Applying for a mortgage, but haven't a clue? We asked the banks where to begin

Do I need to cut up the credit card? I have no savings? Here’s answers to some of the common questions.

IF SOMEONE TOLD you a few years ago that you would be contemplating buying a house, you probably would have laughed in their face.

Either you had no money, no job or it looked like the banks were simply closed to mortgages.

Fast forward to today, be it good or bad, the property market is heating up again.

However, during years of recession, you never contemplated getting on the property ladder, but now you’re not so sure.

There’s one problem. You haven’t a clue where to begin.

We asked two of Ireland’s largest banks Allied Irish Banks (AIB) and Bank of Ireland (BOI) some of the most commonly asked questions.

What is expected of someone in terms of a deposit?

shutterstock_124037797 Shutterstock / B.Stefanov Shutterstock / B.Stefanov / B.Stefanov

Previous to the new rules, applicants to AIB needed a minimum 8% deposit for mortgages up to €400,00.00 and a 15% deposit for mortgages over €400,000.00.

Bank of Ireland customers could borrow up to 90% of the property value which means it was typically at least 10% of the purchase price – for example that’s €17,500 on a €175,000 property.

However, new mortgage lending rules are soon to come into effect, so best take a look at these. Here’s what you can get for €220,000.

What about job stability, do I have to be in a job for a certain time period?

AIB: Employment status has evolved over recent years and our criteria reflects this changing environment:

  • For permanent employees, an applicant should have served their probation period and have been made permanent before we can consider an application.
  • If an applicant is on contract employment we would expect them to be in employment for a minimum of 12 months or be in their second contract with the same employer.


BOI: There are a number of factors that can influence the amount you can borrow, but each application is given careful consideration taking all of the applicants’ circumstances into consideration. Factors taken into consideration include:

  •        Level of regular dependable income
  •        History of regular savings and/or rent paid
  •        Financial track record and commitments
  •        Deposit saved
  •        The cost or type of property you want to buy.

How long do you have to have lived in Ireland?

AIB: There is no limit as to how long an applicant is resident in Ireland before they can apply for a mortgage.

BOI: In general applicants should be resident in Ireland but we will also consider applications from expatriates who have definite plans to move back to Ireland.

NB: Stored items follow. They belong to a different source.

Relaxed surfaces of HgSrCd2GeS6 (Cc)

Miller indices refer to the conventional cell with roughly a = 13.1 Å, b = 7.3 Å, c = 12.5 Å, beta = 108.3°. A slab's termination, or an adsorbate's site, needn't be the most stable one. Unless it was free, the lattice is the bulk crystal's, which may come from another functional.

A (100) slab (8 Cd, 4 Ge, 4 Hg, 24 S and 4 Sr atoms), relaxed in r2SCAN with the first 20 atoms held:
44
Lattice="7.3199 0 0 0 12.3992 0 0 0 25.5862" pbc="T T F"
S 2.194 4.34 10.283
S 5.126 10.54 10.283
S 5.298 2.141 10.749
S 2.022 8.341 10.749
S 1.617 0.009 11.52
Cd 0.905 6.178 11.486
S 5.703 6.208 11.52
Cd 6.415 12.377 11.486
Hg 2.616 2.316 11.643
Hg 4.704 8.515 11.643
S 1.828 5.882 13.944
S 5.491 12.081 13.944
S 6.89 3.066 14.064
Sr 4.758 5.212 14.098
S 0.43 9.266 14.064
Sr 2.562 11.412 14.098
S 3.201 2.585 14.181
S 4.119 8.784 14.181
Ge 1.472 3.83 14.808
Ge 5.848 10.029 14.808
S 5.414 3.758 7.603
S 1.906 9.957 7.603
S 3.102 1.097 7.947
Sr 0.945 3.187 7.912
S 4.218 7.296 7.947
Sr 6.375 9.387 7.912
S 6.8 0.47 7.973
S 0.52 6.67 7.973
Ge 5.121 1.748 8.511
Ge 2.199 7.948 8.511
Cd 4.526 5.252 9.413
Cd 2.794 11.451 9.413
Cd 6.566 1.126 15.726
Cd 0.754 7.325 15.726
S 1.445 0.118 16.62
S 5.875 6.318 16.62
Cd 3.142 1.997 16.915
Cd 4.177 8.197 16.915
S 1.621 4.025 17.018
S 5.698 10.225 17.018
Hg 5.98 4.076 17.388
Hg 1.339 10.276 17.388
S 5.407 1.836 17.899
S 1.913 8.036 17.899

A (20-1) slab (8 Cd, 4 Ge, 4 Hg, 24 S and 4 Sr atoms), relaxed in r2SCAN with the first 15 atoms held:
44
Lattice="7.3199 0 0 3.66 12.0966 0 0 0 28.2307" pbc="T T F"
Hg 2.616 2.041 11.786
Ge 9.508 8.49 12.079
Sr 6.222 10.04 12.185
S 9.151 10.694 12.398
Cd 8.225 5.429 13.646
S 5.703 5.438 13.69
S 3.201 0.96 14.1
S 9.342 7.662 14.131
S 6.89 1.433 14.248
Cd 10.2 11.027 14.729
S 5.126 9.786 14.867
Hg 4.704 7.351 14.986
Ge 1.472 1.704 15.279
Sr 4.758 3.254 15.385
S 1.828 3.907 15.598
S 7.066 2.737 7.601
S 3.358 3.139 7.631
S 9.055 11.373 7.777
Cd 3.587 0.845 8.674
Ge 5.278 3.466 8.691
Sr 8.551 4.882 8.938
Cd 6.997 0.725 9.239
S 5.632 5.571 9.185
Hg 8.539 9.628 9.206
S 1.831 0.081 10.281
S 5.231 2.146 10.53
S 7.867 7.836 10.625
S 4.076 8.206 11.017
Cd 4.528 5.689 11.488
S 2.217 4.486 11.604
Cd 6.394 10.632 16.92
S 9.019 10.542 17.015
S 4.214 6.227 17.19
S 1.635 0.807 17.271
Hg 5.902 0.656 17.729
S 7.795 6.611 17.738
S 5.847 2.984 18.082
Cd 8.243 4.055 18.205
Ge 5.83 7.09 18.569
Sr 2.725 8.158 18.845
S 5.506 9.271 18.853
Cd 4.126 4.171 19.668
S 2.002 3.289 20.206
S 5.061 6.342 20.478

A (201) slab (12 Cd, 6 Ge, 6 Hg, 36 S and 6 Sr atoms), relaxed in r2SCAN with the first 28 atoms held:
66
Lattice="7.3199 0 0 -3.66 15.7299 0 0 0 30.271" pbc="T T F"
Hg 4.704 7.772 11.925
S 2.194 3.4 12.335
S -1.828 11.958 12.622
Cd 0.905 5.564 12.709
S 5.703 5.606 12.728
Sr 2.562 11.405 13.03
S 5.298 1.567 13.635
Cd -0.78 14.048 13.706
S 0.43 9.422 13.85
S 4.119 9.026 14.149
Ge -1.472 10.418 14.229
Hg 2.616 2.082 14.386
S 1.466 13.44 14.795
S 1.828 6.268 15.082
S -2.043 15.645 15.189
Cd 2.755 15.604 15.17
Sr 4.758 5.715 15.49
S -1.638 11.606 16.096
Cd 0.78 8.358 16.166
S -0.43 3.731 16.311
S 3.201 3.336 16.609
Ge 1.472 4.727 16.69
Hg 1.044 12.121 16.847
S -1.466 7.749 17.256
S 5.491 0.577 17.543
Cd 4.565 9.913 17.631
S 2.043 9.955 17.649
Sr 2.562 0.024 17.951
S 1.809 7.457 7.684
S -2.137 13.352 8.563
Sr -0.843 6.855 8.935
S 4.257 5 8.96
Ge 2.271 5.843 9.2
S 0.668 4.375 9.256
Cd 2.563 9.176 9.339
Hg 3.139 12.709 9.465
S 5.067 9.25 9.915
S 5.528 1.785 10.123
Cd -1.105 11.701 10.078
S 1.418 11.225 10.257
Sr 1.113 1.284 10.511
S 2.05 7.153 11.101
Cd 4.54 3.807 11.265
S -0.406 15.105 11.435
Ge 5.207 0.324 11.758
S 3.234 14.654 11.782
Cd 6.514 2.658 18.64
S 1.651 5.839 18.592
S 4.096 13.818 18.936
Hg -1.182 6.192 19.139
S 0.439 13.387 19.074
Ge 2.166 14.814 19.194
Cd 3.112 3.996 19.505
S 1.459 2.072 19.776
S -1.92 10.67 20.086
S 5.415 4.185 20.297
Sr 1.12 10.093 20.466
S 5.58 0.163 21.088
Ge 5.017 8.731 21.052
S 3.106 7.959 21.244
Cd 4.098 12.719 21.308
Hg 1.463 0.333 21.392
S -0.487 7.718 21.447
Cd 0.664 13.819 21.999
S 2.099 11.905 22.469
S -1.7 14.218 22.755

A (001) slab (4 Cd, 2 Ge, 2 Hg, 12 S and 2 Sr atoms), relaxed in r2SCAN with the first 10 atoms held:
22
Lattice="7.3199 0 0 -3.66 6.5679 0 0 0 25.5644" pbc="T T F"
Ge 1.472 4.092 10.982
S 1.638 6.278 11.327
Hg 2.616 0.614 11.438
S -0.43 3.149 11.477
S 3.201 3.11 11.971
S -2.043 6.349 13.593
Cd 2.755 6.307 13.612
Cd -0.78 4.18 13.808
S 5.491 1.983 14.656
S 1.466 4.593 14.986
S 5.639 1.937 7.577
Cd 0.547 1.824 8.486
S 1.815 4.065 8.708
Cd 1.028 6.555 8.671
S 2.136 0.004 8.997
Sr 4.755 3.894 9.573
Sr 2.564 1.931 15.585
S 0.478 0.301 16.833
Ge 6.132 1.637 16.875
Hg 0.193 5.23 17.239
S 4.234 0.946 17.842
S -1.215 3.508 18.03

shutterstock_169969049 Shutterstock / Mikkel Bigandt Shutterstock / Mikkel Bigandt / Mikkel Bigandt

What about if you have just returned from abroad, do you have to wait until you apply?

Both banks said that there is no limit as to how long an applicant must be back in Ireland, but generally applicants should be resident in Ireland. The key issue is your employment and the requirements that are set out in the above answers.

Applications from expatriates who have definite plans to move back to Ireland may also be considered.

shutterstock_16177060 Shutterstock / Cheryl Casey Shutterstock / Cheryl Casey / Cheryl Casey

What’s the story with my credit score and how does that impact on getting a mortgage. Can I improve on it if it is low?

AIB Bank explains that a credit history is a reflection of an applicant’s previous repayment record and ability to manage their repayments. In a situation of a previous poor credit history AIB said it would need to review the reasons and their recent track record.

If their circumstances haven’t changed it would suggest there may be difficulty in taking on further commitments, said the bank, adding if the issue is historic or an applicant’s circumstances have improved the bank may consider an application.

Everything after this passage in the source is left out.